The models next head to Universal Studios, where they walk onto the postapocalyptic set of War of the Worlds. Johnny awaits them, along with photographer Ricky Middlesworth, and tells them that today they'll be working their bad sides as zombies. There is dark makeup and scary contact lenses and painted on flesh wounds. And then we get this from Victoria: "I have worn some prosthetics for some independent film work, but nothing this major." I mean, of course. Victoria notes that looking down at your own apparently decaying body is a little alarming, but worth it if it means someone on the Internets might make a complimentary video about you.
Speaking of Victoria, she's up first. She looks oddly vacant, but not in an effectively zombiefied way. Johnny tells us that she stayed with one thing, and needs to bring diversity to the shoot and keep moving. Next up is Nastasia, who has some Bride of Frankenstein meets a bonfire hair. Johnny and Ricky think that she's a little too pose-y, and remind her to stay tall. One of Nastasia's struggles, according to Johnny, is that she does photograph short, even though she's ostensibly tall enough to be a model. Laura is up next, and even though she's from a small town with only one traffic light, it turns out that it's a small town overrun by zombies and so she does a really great job. Then there's Allyssa. Johnny tells us that she's beautiful and owns her curves, but can't seem to break out of the sexy Brazilian mode, even as a zombie. Hey, zombies have needs too! Basically, instead of looking like she wants to eat your brains, Allyssa looks like she wants to fuck your brains out. Only in this context is that a problem.

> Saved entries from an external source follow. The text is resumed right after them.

Pt<sub>5</sub>GaP (space group P4/mmm) (-3% uniaxial strain parallel to [110]) was studied in r2SCAN+SOC, where its density of states within about 0.2 eV of the Fermi level equals 0.182 states/eV per atom, its energy relative to the unstrained cell equals 14.96 meV/atom and its uniaxial stress, positive in tension equals -11.16 GPa.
DFT results

1. BaIr in Pm-3m: DFT-PBE magnetization M 0.00 μB per atom
2. YCoGa2 in Cmcm: DFT-r2SCAN magnetization M 0.00 μB per atom
3. cesium lutetium telluride (CsLuTe2) in P-3m1: r2SCAN+rVV10 magnetization M 0.00 μB per atom
4. Ce2N2Te in I4/mmm: DFT-r2SCAN magnetization M 0.00 μB per atom
5. copper tantalum sulfide (CuTaS3) in Pnma: DFT-r2SCAN magnetization M 0.00 μB per atom
6. intermetallic Y2Co in I4/mcm: DFT-PBE magnetization M 0.00 μB per atom
7. titanium technetium phosphide (TiTcP) in P-62m: DFT-PBE magnetization M 0.00 μB per atom
8. intermetallic La5Sn3 in I4/mcm: DFT-PBE magnetization M 0.00 μB per atom
9. cesium calcium tin chloride (Cs3CaSnCl7) in I4mm: r2SCAN+rVV10 magnetization M 0.00 μB per atom
10. BrO2Pb2Tl in Cmcm: HSE06+D3 magnetization M 0.00 μB per atom
11. ClSiY in Cmcm: r2SCAN+rVV10 magnetization M 0.00 μB per atom
12. Cl2SeSr2 in P-3m1: r2SCAN+rVV10 magnetization M 0.00 μB per atom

Computed values

amorphous SiO2 with 4.1 OH per nm², loss peak (mostly the bend of OH bonded to Si; the lower in wavenumber of 2 such) in the infrared difference spectrum (after less before, reacting groups only, field normal to the surface, 20 cm-1 line width) of the step O-H* + O-Hf(C5H5)(NMe2)2* → (O)2Hf(C5H5)(NMe2)* + HNMe2 (earlier: HfCp(NMe2)3 binds at O-H and loses NMe2 as HNMe2), 1.5 nm² cell by r2SCAN+rVV10 (remark: not checked against measurements; one small patch, and a learned potential made the glass; the product may have lower forms) -> IR int. loss (normalized per cell, height-matched single line) 5.9 km/mol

Computed values

## MgSO4·H2O (space group C2/c)
r²SCAN (on a learned potential's structures, which DFT didn't relax again where its forces were small, with any size correction from that potential's own relaxations) results
migration barrier for Mg by vacancies in all three directions: 1.68 eV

Simulation summary

| Formula | Space group | System | Functional | Remark | La–As bond-stretching force constant k (3 closest As among the neighbours of La and of its original site) [eV/Å²] | La–B bond-stretching force constant k (3 closest B among the neighbours of La and of its original site) [eV/Å²] | La–As bond-stretching force constant (4th closest As atom among the neighbours of La and of its original site) [eV/Å²] |
|---|---|---|---|---|---|---|---|
| cubic boron arsenide | F-43m | lanthanum substituting for boron (La_B), charge-neutral defect, La displaced from the lattice site after relaxation | r2SCAN meta-GGA | rough, as an atom is too loosely held to be harmonic; its structure depends on the supercell's size | 13.4 | 2.7 | 5.6 |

Calculated properties

Formula	Symmetry	Method	Result	measured
red zinc diphosphide	-	r2SCAN shifted to the HSE06 gap	refractive index at 589 nm (across c) 3.27; refractive index at 589 nm (along c) 3.17	refractive index 3.28 (single crystal, at 632.8 nm, in the basal plane, 293 K), refractive index 3.115 (single crystal, at 632.8 nm, along c, 293 K)
TlCdO<sub>5</sub>P	C2/c, #15	r2SCAN shifted to the HSE06 gap	refractive index at 589 nm (nearly perpendicular to the bc plane) 1.85; refractive index at 589 nm (along b) 1.96; refractive index at 589 nm (at 5° from c) 1.97	-
UTl<sub>2</sub>S<sub>2</sub>Br<sub>4</sub>	C2/m, #12	r2SCAN+rVV10 shifted to the HSE06 gap	refractive index at 589 nm (along b) 2.32; refractive index at 589 nm (at 27° from c) 2.37; refractive index at 589 nm (at 11° from a) 2.56	-
CsNa2GdBr6	R3	r2SCAN+rVV10 shifted to the HSE06 gap	refractive index at 589 nm (across c) 1.70; refractive index at 589 nm (along c) 1.71	-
{"formula": "Mo2VReTe8", "sg": "Imm2", "case": "+1% biaxial strain in the (010) plane", "xc": "r2SCAN+rVV10", "distance from rhenium to the furthest atom in its first coordination sphere [Å]": 2.701, "strain perpendicular to the (010) plane [%]": -0.558}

Calculated properties

wurtzite GaN [P6₃mc], defect pair of As replacing N and a Ga vacancy, charge -2, spin 1/2, about Cs symmetry, nucleus: As with 3 Ga at 2.36 to 2.37 Å, part of the defect and with the most spin
functional: r²SCAN on HSE06 geometries
quadrupole coupling eQVzz/h of ⁷⁵As: 152 MHz
net spin on the atom (in its Voronoi cell): 0.324 electrons

beta-Ga₂O₃ [C2/m], As replacing O, charge +2, spin 1/2, on the O site with 3 Ga at a mean 1.91 Å, about C1 symmetry, nucleus: As with 1 O at 1.83 Å and 2 Ga at 2.31 to 2.48 Å, part of the defect and with the most spin
functional: r²SCAN on HSE06 geometries
remark: this charge is never the stable one
quadrupole coupling eQVzz/h of ⁷⁵As: -329 MHz
net spin on the atom (in its Voronoi cell): 0.540 electrons

4H-SiC [P63mc], As on Si's site next to interstitial N, 4H polytype, charge +1, spin 1/2, on the quasi-cubic site of Si, about C1 symmetry, nucleus: As with 4 C at 1.84 to 1.92 Å, part of the defect, 1.84 Å from the atom with the most spin
functional: hybrid DFT (HSE06)
quadrupole coupling eQVzz/h of ⁷⁵As: -38.5 MHz
field-gradient asymmetry η: 0.65
net spin on the atom (in its Voronoi cell): -0.001 electrons
net s spin on the atom (in its PAW sphere): -0.004 electrons
net p spin on the atom (in its PAW sphere): -0.018 electrons
net d spin on the atom (in its PAW sphere): 0.013 electrons

alpha-quartz SiO₂ [P3₂21], defect pair of As replacing Si and N replacing O, charge +1, spin 1/2, about C1 symmetry, nucleus: As with 3 O at 1.68 Å and 1 N at 1.76 Å, part of the defect, 1.76 Å from the atom with the most spin
functional: DD-PBE0 on HSE06 geometries
quadrupole coupling eQVzz/h of ⁷⁵As: -51.8 MHz
net spin on the atom (in its Voronoi cell): 0.003 electrons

DFT results

Formula & Space group & Case & Method & Result \\
\hline
Al$_{4}$GaFe$_{7}$ & P-3m1 & - & r2SCAN meta-GGA & total magnetic moment per atom 1.39 μB/atom \\
yttrium metaborate (YB$_{3}$O$_{6}$) & C2/c & (001)-oriented surface & r2SCAN+rVV10 & VBM depth below vacuum 6.79 eV \\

Computed values

| formula | theory | remark | E$_{bind}$ (neutral pair from neutral constituents, positive = bound) [eV] |
|---|---|---|---|
| O on S's site beside O on S's site in the same plane in free-standing monolayer 2H-MoS2 | r²SCAN+rVV10 | not checked against measurements | -0.03 |
| Nb on W's site beside an adatom of H in free-standing monolayer 2H-WSe2 | r²SCAN+rVV10 | the same atoms are lower as another defect; not checked against measurements | 1.41 |
| Mn_W with an adjacent S vacancy in freestanding single-layer 2H-WS$_{2}$ | rev-vdW-DF2 | its spin or shape changed in this method; not checked against measurements | 0.92 |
First-principles data

MgHgS2 in R3m | r²SCAN | calculated smallest valence-to-conduction band gap at the same k-point 1.131 eV
LiNbO3-type ZnGeO3 in R3c, +2% uniaxial strain along [11-20], other dimensions held | HSE | calculated smallest valence-to-conduction band gap at the same k-point 3.435 eV
PtSe in P42/mmc, tetragonal | HSE | calculated smallest valence-to-conduction band gap at the same k-point 1.218 eV
YCuSnSe2S in Cc, monoclinic, (100)-plane biaxial strain: -1.2% | GW (G0W0@r2SCAN) | calculated smallest valence-to-conduction band gap at the same k-point 2.128 eV
Ca6ZrSe8 in Fm-3m | HSE | calculated smallest valence-to-conduction band gap at the same k-point 2.571 eV
TiO2 (titanium(IV) oxide) in Pmmn, orthorhombic | HSE | calculated smallest valence-to-conduction band gap at the same k-point 4.696 eV; vs experiment: TiO2 (anatase, I41/amd): smallest direct gap = 3.5 eV
Sc2SSe2 in Immm, orthorhombic, ε_biax = +3% in the (001) plane, all other strains zero | r2SCAN0 | calculated smallest valence-to-conduction band gap at the same k-point 3.148 eV
Ag2SnSTe2 in Cmc21 | SCAN+rVV10 (remark: doubtful: the gap is so narrow that the bands may be crossed or inverted) | calculated smallest valence-to-conduction band gap at the same k-point 0.149 eV
Ga3Al2P2Sb3 in R3m, rhombohedral, keeping the Ga3Al2As2Sb3 lattice | DD-RSH-CAM | calculated smallest valence-to-conduction band gap at the same k-point 0.572 eV
BaO3 in Aea2, at 5 GPa | HSE | calculated smallest valence-to-conduction band gap at the same k-point 4.768 eV
KCaBiI6 in P312, trigonal, (0001)-plane biaxial strain: +0.8% | HSE | calculated smallest valence-to-conduction band gap at the same k-point 3.676 eV
cubic zinc monoselenide, +3.6% shear deformation between [110] and [001] | HSEsol | calculated smallest valence-to-conduction band gap at the same k-point 2.160 eV; vs experiment: ZnSe (F-43m): band gap = 2.7 eV (p-type)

Bryanboy is on set to regale the girls with stories about how fans love him, and then it's time for Kristin to shoot. She walks up to Johnny and quite confusingly says that she can't show any emotion on the set. She'll have to show it through her eyes, she adds, since she can't smile and pretend to laugh at Johnny's lame jokes. That was one of the worst attempts at banter I've ever seen. Johnny tells us that Kristin needs to cool it with the bitchy attitude. He doesn't know if it's her shtick or not, but either way he's not into it. Kristin does her boringly pretty thing, and Johnny actually growls in an attempt to get her to growl in turn and show some ferocity. She remains silent and vacant. She tells Johnny that what she thinks is working in terms of being more than just pretty is obviously failing, and it's frustrating. He suggests that she switch things up and give the judges something unexpected. Backstage she continues to whine about it. Kiara once again addresses us to say that Kristin may look like an all-American sweetheart, but she is NOT SWEET. Rather, she is a spoiled brat who does not deserve to be there. I love how Kiara goes directly to the people!